Re: etyma for Crãciun...

From: g
Message: 28905
Date: 2003-12-29

On Mon, Dec 29, 2003, at 03:17 PM, Mate wrote:

> Piotr's idea about Hungarian is, as I showed, very unlikely
> possible because of numerous reasons (including accent, -ará- in Hung.
> etc.).

Only for the sake of discussion (-: on the other hand,
esp. Russians seem (at least to me) to make of virtually
any [o] > [a], so why can't I assume that a thing such
as [karac^on] was perceived as... uneducated, so that
the scribblers concluded they had to put the "correct"
word on paper: <koro-...whatever>? Don't you find? ;-)

(I didn't get an answer referring to gorod, Volodimir
and the like, that stay in contrast with "clusterized"
grad, Vlad- etc. My question is: why this preference
in Eastern Slavic idioms? I got no idea about Slavic
languages, but my feeling says it must be an East-Slavic
feature.)

> So there is no reason to assume it is borrowed from Romance.
> For Romanian I accept the possibility of mixing with
> creatione- or smth.

A strong thing remains the Hungarian variant, karácsony.
AFAIK, it means Christmas only, i.e. there is no
log connotation to it (correct me if I'm wrong). Even
in Romanian, where there is a word family related to
all those <krak> family -- <cracã, crãcan, creangã> -,
nobody will establish a *natural* and *logical* connection
between <Crãciun> and these words. It is only the linguist
who does, and explains it to the rest of the "lay" people.

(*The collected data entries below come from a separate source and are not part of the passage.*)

Simulation summary

Pd₂TbGe₂ (I4/mmm, #139) was studied in r2SCAN meta-GGA, where its volume per atom equals 18.3 Å³ per atom.
HgPbCdMgSe₄ (I-4, #82) was studied in PET-OMat-S (machine-learned potential), where its bulk modulus B equals 39 GPa.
Computed values

Crystal, Symmetry, Case, experimental value, Method, Remark, Calculated band gap E_g [eV]
TiNb₄, Fmmm, -, -, r2SCAN+SOC, -, 0.00
alpha-Bi2O3, P21/c, -0.8% biaxial strain in the (001) plane, "unstrained Bi2O3 (α, monoclinic, P21/c): band gap = 2.8 eV", MS0, -, 2.49
CaPtSn₂Si, I4mm, -, -, HISS, -, 0.00
ordered Mg₀.₅Cd₀.₅SnSb₂, I-4, -, -, rev-vdW-DF2, -, 0.00
ordered Ge₀.₂₅Si₀.₇₅, Fmm2, -, -, HSE06, -, 0.69
HfSnO₄, Cmmm, external pressure of 3 GPa, -, N12-SX, -, 4.49
Y2In2Se5S, Cm, -, -, HSE06+D3(BJ), -, 1.38
ordered KNa₀.₅Li₀.₅ZnSe₂, C222, -, -, HSE06, -, 2.46
ordered In₀.₇₅Al₀.₂₅As₀.₅Sb₀.₅, P3m1, external pressure of 2 GPa, -, HISS+SOC, -, 0.28
TaNbAgNi, P4mm, -, -, r2SCAN, -, 0.00
BeZnGe₂P₂As₂, P1, -, -, mTASK, -, 1.67
hydrogen (H), I4/mmm, external pressure of 1 GPa, "H2 (solid, P63/mmc) at ambient pressure: optical gap = 11.1 eV (solid hydrogen, absorption edge, approximate)", HISS, -, 10.75
HfSn₂SSe₅, P3m1, -, -, HSEsol, -, 0.95
D022 NbGa₃, -, +1.6% axial strain along [001] at fixed cross-section, -, HSE06, -, 0.00
CaZn₄S₅, I-4m2, -, -, HISS, -, 3.62
Ga2Al5P4Sb3, R3m, +4.5% biaxial strain in the (11-20) plane, -, r2SCAN+rVV10, -, 0.00
Ga₂AlN₂As, Cm, -, -, HISS+SOC, doubtful, 0.67
AuCuAg, P3m1, -, -, HSE06, -, 0.00
MgHgSi2Sb4, I-4, -, -, PBEsol, doubtful: two programs disagree under PBEsol, 0.19
ordered Zr₀.₂₅Ti₀.₅Hf₀.₂₅O₂, Cmmm, -, -, HSE06, -, 3.75
α-Sr₂VO₄, I4/mmm, under biaxial strain of +1% in the (001) plane, "Sr2VO4 (I4/mmm): band gap = 0.2 eV (film, optical conductivity)", rMS-RPBEl, -, 0.00
Mg₂In, Immm, -, "Mg2In (P-62m): band gap = 0 eV (a metal, no gap)", HSE06, -, 0.00
C49 hafnium digermanide, -, under biaxial strain of -0.75% in the (001) plane, "unstrained HfGe2 (Cmcm): band gap = 0 eV (a metal, no gap)", PBEsol, -, 0.00
Ti₆Al₂As, P-62m, -, -, PBEsol, -, 0.00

So, if there is no pre-Christian notion for which the
Slavic-Germanic <krak> vocabulary had been used, then
I for one assume in the case of Slavs (and only in their
case) Volksetymologie played the decisive role. (Therefore
Marius's hypothesis B seems to be a wee tad more plausible.)

BTW, Rum. <cracã, crãcan [esp. this one], creangã;
+ crac> are remote relatives of Engl. <crotch, crutch>,
Germ. <Krücke> as well. An interesting thing is this in
Romanian: the word for <Krücke, crutch> could have been
very well <crãcan>, but it wasn't to be. Instead, Romanians
preferred a Slavic loan, <cârjã> (regionally also <cârje>),
from Old Slav. kryz^i (hopefully, I give here a spelling
close to the real one) "cross". No Romanian native-speaker
without linguistics education knows that <cârjã> initially
means "cross" (in Romanian <cruce>), and that the words
used for thick twigs (and in the figurative sense for
other kind of bifurcations and secondary stems), <crãcan,
crac, cracã>, would better fit for the meaning "crutch, Krücke"
(semantically, phonologically, etymologically). Besides,
the hypothetic link <crãciun>-<cruce> I already mentioned.
I don't know whether it's worth taking into consideration,
maybe not. But it wouldn't be too spectacular: Hungarian
<kereszt> and <keresztény> come to my mind, i.e. "cross" and
"Christian," both from <Christus/Hristos>.

So, the ultimate PIE word would be then *ger, wouldn't it?